Josephine Baker (June 3, 1906 – April 12, 1975) was an American-born French dancer, singer, and actress. She became an international music, style and political icon. Her glamour, irreverence, talent and courage make her a personal hero of mine and the driving inspiration for ZouZouBeauty. Below find 12 fascinating facts about the life of Josephine Baker.
1) Josephine Baker was fluent in English and French.
2) Baker was given nicknames the “Bronze Venus”, the “Black Pearl”, and the “Créole Goddess”.
3) Baker was the first African-American female to star in a major motion picture ‘Zouzou’(1934).

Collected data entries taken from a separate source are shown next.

Mg3FeO4 [Cmmm] / LDA (remark: not the ground state) / largest spin moment on one atom: 3.423 μB
MoRaF6 [R-3m], under biaxial strain of +2% in the (11-20) plane / HSE06 / largest spin moment on one atom: 1.727 μB
FeSbO4 [I41md], +2.4% biaxial strain in the (001) plane / HSE03 (remark: doubtful: the result may have an error that comes from the set-up or the analysis) / largest spin moment on one atom: 4.166 μB
wolframite-type nickel molybdate [P2/c], under 10 GPa pressure / PBEsol / largest spin moment on one atom: 1.407 μB [measured: NiMoO4 (C2/m) at ambient pressure: ordered moment = 1.62 μB (for Ni, 1.5 K, neutron powder diffraction)]
BiMnKCl6 [P312], ferromagnetically ordered / WC / largest spin moment on one atom: 4.328 μB
SrV3O8 [P21/m] / r2SCAN / largest spin moment on one atom: 0.904 μB
iron trifluoride [Pm-3m], magnetic configuration: parallel / r2SCAN / largest spin moment on one atom: 4.085 μB [measured: FeF3 (pyrochlore, Fd-3m): ordered moment = 3.32 μB (for Fe, neutron diffraction)]
C6H12CuN2O8 [P-1] / EV93 / largest spin moment on one atom: 0.624 μB
VBaI4 [P2/m], magnetic configuration: parallel / LDA+U / largest spin moment on one atom: 2.779 μB
MnGe2SSe2 [Imm2] / HSE06 / largest spin moment on one atom: 4.510 μB
MnB2GeO6 [R-3], spins alternating (10-10) planes / HISS / largest spin moment on one atom: 4.533 μB / energy relative to the ferromagnetic start: -0.82 meV per Mn atom
Cr5InS8 [C2/m] / vdW-DF2 / largest spin moment on one atom: 2.816 μB
osmium tetrachloride [Cmmm], under biaxial strain of +2% in the (001) plane / r2SCAN+D3(BJ) / largest spin moment on one atom: 1.423 μB / energy relative to the unstrained cell: 1.061 meV/atom / mean in-plane stress, positive in tension: 0.572 GPa
C26H12Br4FeO2S12 [C2/c], under biaxial strain of -1% in the (001) plane / HSE06+D3(BJ) / largest spin moment on one atom: 3.987 μB
gamma-manganese(II) sulfide, ↑↓↑↓ spin order / r2SCAN / largest spin moment on one atom: 4.235 μB / energy relative to the parallel start: -113.6 meV per Mn atom [measured: MnS (wurtzite, P63mc): ordered moment = 5 μB (for Mn)]
Al2Pd5U [I4/mmm], under biaxial strain of +2.25% in the (110) plane / PBEsol (remark: doubtful: the result may have an error that comes from the set-up or the analysis) / largest spin moment on one atom: 1.923 μB
Mn3HgSe3Te [P3m1] / HSE06 (remark: not the ground state) / largest spin moment on one atom: 4.624 μB
PtVTiS6 [Cm], under biaxial strain of -2% in the (010) plane / r2SCAN+rVV10 / largest spin moment on one atom: 1.178 μB
Ga4Ni4Ru3FeMn4 [P-43m], +1.5% strain applied along the [111] axis / r2SCAN / largest spin moment on one atom: 3.452 μB / uniaxial stress, positive in tension: 4.341 GPa
C10H24N2NiO6 [C2] / r2SCAN+SOC / largest spin moment on one atom: 1.670 μB / largest orbital moment on one atom, in size: 0.074 μB
Mg2VTaN4 [P2/m] / HSE06 / largest spin moment on one atom: 1.652 μB
CoCuP2O7 [C2], under 4 GPa pressure / r2SCAN0 / largest spin moment on one atom: 2.773 μB
C6H18Cr2N12 [R-3] / r2SCAN0 / largest spin moment on one atom: 2.741 μB
CoBaSe2O8 [R-3], 120° spin spiral / HSE06 / largest spin moment on one atom: 2.728 μB / energy relative to the parallel start: 1.367 meV per Co atom
CmS2 [P2_1/m], +1.6% strain applied along the [001] axis / PBEsol+D4 / largest spin moment on one atom: 6.507 μB / energy relative to the unstrained cell: 2.107 meV/atom / uniaxial stress, positive in tension: 2.285 GPa
V2ErK3O8 [P-3m1] / PBEsol / largest spin moment on one atom: 2.884 μB
RuW [Pm-3m], keeping the TiRu lattice / PBEsol / largest spin moment on one atom: 0.294 μB
Cu2Cr2SbS6 [C2/m], magnetic configuration: parallel / WC / largest spin moment on one atom: 2.774 μB
Fe2Tl2As [Fmm2] / PBE / largest spin moment on one atom: 2.650 μB
MoCoY2O6 [R-3] / r2SCAN-L (remark: not the ground state) / largest spin moment on one atom: 1.342 μB
chromium(III) oxide [Immm], magnetic ordering: UUD / LDA / largest spin moment on one atom: 2.430 μB / energy relative to the parallel start: -64.16 meV per Cr atom [measured: Cr2O3 (corundum, R-3c): ordered moment = 2.76 μB (for Cr)]
MnKRbF6 [F-43m], UUDD spin arrangement / WC / largest spin moment on one atom: 2.374 μB / energy relative to the parallel start: -0.678 meV per Mn atom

4) She is also noted for her contributions to the Civil Rights Movement in the United States (she was offered the unofficial leadership of the movement by Coretta Scott King in 1968 following Martin Luther King, Jr.’s assassination, but turned it down).
5) She assisted the French Resistance during World War II and received the French military honor the Croix de Guerre.
6) She dropped out of school at the age of 12 and lived as a street child in the slums of St. Louis, sleeping in cardboard shelters and scavenging for food in garbage cans. Her street-corner dancing attracted attention and she was recruited for the St. Louis Chorus vaudeville show at the age of 15. She then headed to New York City during the Harlem Renaissance, performing at the Plantation Club and in the chorus of the groundbreaking and hugely successful Broadway revues Shuffle Along (1921) with Adelaide Hall andThe Chocolate Dandies (1924). Baker was then billed as “the highest-paid chorus girl invaudeville”.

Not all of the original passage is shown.